7 Responses to “Me disguised as myself!” (This one’s for Dhave)

  1. Dhave Gerstein

    Thanks for running my favorite one, Thad.

    For everyone’s info, we’d absolutely have used this story at Gemstone if I’d been able to find better printing materials—but for most of our tenure with the Disney license, we could only locate a strange Euro-version with the voice balloons resized, panel widths changed and grayscale shading added. Reprinting from those stats would have looked awful.
    At the very end, I located better materials on the story; too late to use. Should there be new Disney comics in the future, and should I be involved, I’d try to ensure a reprint happened.

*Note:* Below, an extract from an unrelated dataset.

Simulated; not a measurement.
{"formula": "CsTeSe3", "space_group": "P2_1/c", "property": "point defect", "of": {"defect": "Br on Se's site", "site": ["Se", "4e", 0.3469, 0.0059, 0.7095]}, "method": {"name": "DD-RSH-CAM supercell at one k-point, with the atoms held where r²SCAN+rVV10 left them after a search in PBEsol, and corrected for its size", "program": "VASP 6.6.1, with our DFT code for the band gap and the permittivities, and pydefect 0.10.1 for the correction", "known_error": "Seventeen donors' levels were 0.19 eV from measured ones on average, but the six deeper than 0.1 eV were 0.4 off and the worst 1.7."}, "notes": ["Charges from +1 to −1 were calculated, in a supercell of 60 atoms whose images lie 10.1 Å apart. There, at one mean-value k-point, away from Γ, VASP relaxed 13 defect structures with PBEsol, and then, with r²SCAN+rVV10, the best at each charge that the defect held. A relaxation stops, often at its first step in the second functional, once it is predicted to gain under 4 meV more in the first or 8 meV in the second, and that gain is counted. One that runs out of steps may have up to 50 meV left. The size correction (after Kumagai and Oba) uses a static permittivity of 8 to 23 by axis. Of three sites it is on the one that is lowest at a charge of +1, by 0.06 and 0.61 eV in PBEsol. Its other charges were started only there, and on another site its levels may differ.", "VASP then ran DD-RSH-CAM on four of the defect's structures and on the perfect cell, with the atoms held. Those are the states that were stable in r²SCAN or might become so, and the hybrid hasn't tested any other charge. The valence-band top is the perfect cell's highest level, moved by r²SCAN's step from its k-point to the true top, and the gap of 1.5 eV is DD-RSH-CAM's by our DFT code. These values leave out spin–orbit coupling, which narrows the ground state's gap by 0.02 eV. DD-RSH-CAM's share of exact exchange falls from 100% at short range to 12% at long range, which is the inverse of the crystal's electronic permittivity, and is half way between at 0.4 Å.", "Only the nearest neighbours are listed, so longer bonds may be left out.", "The remaining notes are on the crystal's structure and ground state.", "Without spin–orbit coupling, a narrow gap in r²SCAN+rVV10 of a compound of Sb, Te, Hg or Tl can be too wide as well as too narrow."], "caution": "Some of these results are doubtful; see the notes after them.", "values": {"host_band_gap_eV": 1.49, "stable_charges": [1, -1], "further_charges_may_be_stable": true, "transition_levels": [{"charges": "+1/-1", "above_valence_band_eV": 0.56, "below_conduction_band_eV": 0.93}]}, "structure": {"cell": {"a": 7.44, "b": 6.756, "c": 13.426, "beta": 95.66}, "sites": [["Cs", "4e", 0.1384, 0.1104, 0.3568], ["Te", "4e", 0.3762, 0.5663, 0.6246], ["Se", "4e", 0.1151, 0.5975, 0.4678], ["Se", "4e", 0.3469, 0.0059, 0.7095], ["Se", "4e", 0.4528, 0.1982, 0.5798]], "relaxed_in": "r²SCAN+rVV10", "starting_structure": "a calculated one from the Materials Project"}, "ground_state": {"method": "r²SCAN+rVV10", "program": "our DFT code", "energy_above_hull_meV_per_atom": 0, "magnetic_order": "none"}, "notes_on_the_results": {"notes": ["As the Fermi level rises through the gap, the defect's charge goes from +1 to −1. (+1/−1) lies 0.56 eV above the valence-band top and 0.93 eV below the conduction-band bottom. It takes more than one electron at once, but there the charge 0 lies 0.07 eV higher, so near that a negative U isn't shown.", "Counting from the valence-band top, the study from r²SCAN+rVV10's energies, in HSE06's gap of 1.3 eV, has (+1/−1) at 0.35 eV. That puts (+1/−1) 0.95 eV below HSE06's conduction-band bottom.", "At a charge of +1, it has 1 Se at 2.91 Å and 2 Te at 3.24 to 3.29 Å, where Se had 1 Se at 2.37 Å and 2 Te at 2.91 to 3.20 Å, and lies 0.3 Å off the site, and one Se atom has moved 0.8 Å away from the defect's site. At a charge of −1, it has 2 Te at 3.13 to 3.17 Å, 2 Cs at 3.37 to 3.53 Å and 3 Se at 3.40 to 3.74 Å, where Se had 2 Se at 2.37 to 3.70 Å, 2 Te at 2.91 to 3.20 Å and 1 Cs at 3.69 Å, and lies 0.8 Å off the site.", "At a charge of −1, DD-RSH-CAM leaves a force of 0.8 eV/Å, net of any in the perfect cell, on an atom, so that state might gain up to some tenths of an eV by relaxing."]}, "run_times": {"this_property": ["Our DFT code, r²SCAN DFPT permittivity and Born charges with their ground state (20 atoms, 36 k-points, further k-points of its own for the field's response): 11 min on 4 vCPUs (AMD EPYC).", "Our DFT code, RPA@r²SCAN dielectric matrix at one q-point with its ground state (20 atoms, 2 k-points, 2,802 empty bands, 100 eV screening cutoff): 2.9 min on 16 vCPUs (AMD EPYC).", "Our DFT code, DD-RSH-CAM single point (20 atoms, 24 k-points): 5.6 min on 32 vCPUs (Intel Xeon).", "Our DFT code, DD-RSH-CAM's screened stand-in single point with band energies (20 atoms, 24 k-points, bands at 3 k-points): 8.4 min on 32 vCPUs (Intel Xeon).", "Our DFT code, r²SCAN single point (20 atoms, 18 k-points): 13 s on 4 vCPUs (Intel Xeon 6975P-C).", "Our DFT code, r²SCAN single point (20 atoms, 60 k-points): 12 s on 16 vCPUs (AMD EPYC).", "Our DFT code, r²SCAN single point with band energies, 4 runs (20 atoms): from 16 s (18 k-points, bands at 10 k-points) to 97 s (18 k-points, bands at 26 k-points) on 4 vCPUs, summing to 4.0 min.", "Our DFT code, HSE06 single point with band energies (20 atoms, 24 k-points, bands at 3 k-points): 6.1 min on 32 vCPUs (Intel Xeon).", "Our DFT code, r²SCAN DFPT Γ-point phonons, permittivity and Born charges with their ground state (20 atoms, 36 k-points, further k-points of its own for the field's response): 4.0 min on 16 vCPUs (AMD EPYC).", "pydefect, finite-size charge corrections, 40 runs: 2 to 6 s each on 4 vCPUs (AMD EPYC), summing to 2.4 min.", "Its runs, timed or not, include those on the perfect crystal, and the semilocal search for the defect's structures."]}}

    All that said, I was pretty pleased with the Wolf stories we published at Gemstone, from late 2005 (when some major foreign archives became open to us) through the end. Lots of Turner, lots of crazy Dutch stories, and lots of bitter bumpkin angst.

  2. Great story! I loved how Gil Turner drew Zeke Wolf and his son like Warner Bros. characters while preserving the amazing draftsmanship the theatrical Disney cartoons were known for. The best of both worlds and a fast paced story too. Now I have some studying to do from these drawings. Thanks, Thad.

  3. Great post, and great story at the end of it (one of my own favorites, as well). Gil Turner has been my favorite “Wolf” artist for many years, so I’m always glad to see others sharing that opinion:)

    One comment, by the way, to your wishes about getting the Wolf stories back in new comic book reprints: While any reprint of Gil Turner in future Disney comic books is great, there’s one thing that would be even greater: A complete, special edition book series reprinting Gil Turner’s “Li’l Bad Wolf” comics! Any chance you might make this happen… somehow, somewhere, somewhen? I’d be the first in line to buy such a series:)

    • You’d probably be the only one in line… Maybe Joe Torcivia would be next. I’m afraid the kind of anthologies so prevalent in comics reprints these days are strictly limited to the ‘creme’ of Disney: Barks and Gottfredson. Which I don’t have a problem with, but I’d love to see the monthly titles come back again and give much needed exposure to creators all over the planet.

      • Dhave Gerstein

        While Turner’s Wolf art was always superb, and while the scripts at their best were great, there were a fair number of ploddingly dull—or rather one-joke—Turner-drawn stories too. Maybe these weren’t his scripts; we don’t always know which ones he wrote.
        If it were up to me, I might like to see a sort of through-the-years Wolf anthology instead, also encompassing stories drawn by Carl Buettner, Dick Matena, Paul Murry, Jack Bradbury and others. If it took off, others could follow; basically presenting the best of the series, rather than all of it.
        For a little while at Gemstone, we were planning a small-size reprint line for bookstores that would have included such a book, called “The Worst of the Big Bad Wolf.” Maybe that wasn’t the hottest title…

  4. wundermild

    >“The Worst of the Big Bad Wolf.”
    Hey, I’d buy that!

  5. Kel

    DAY-UM! L’il was actually going to bash his schoolmate with an ax! Not the sharp end, but still….

    BTW- The wolf kid’s actual first name was “L’il Bad”, which means he had an excellent chance of becoming the world’s first gangsta rapper.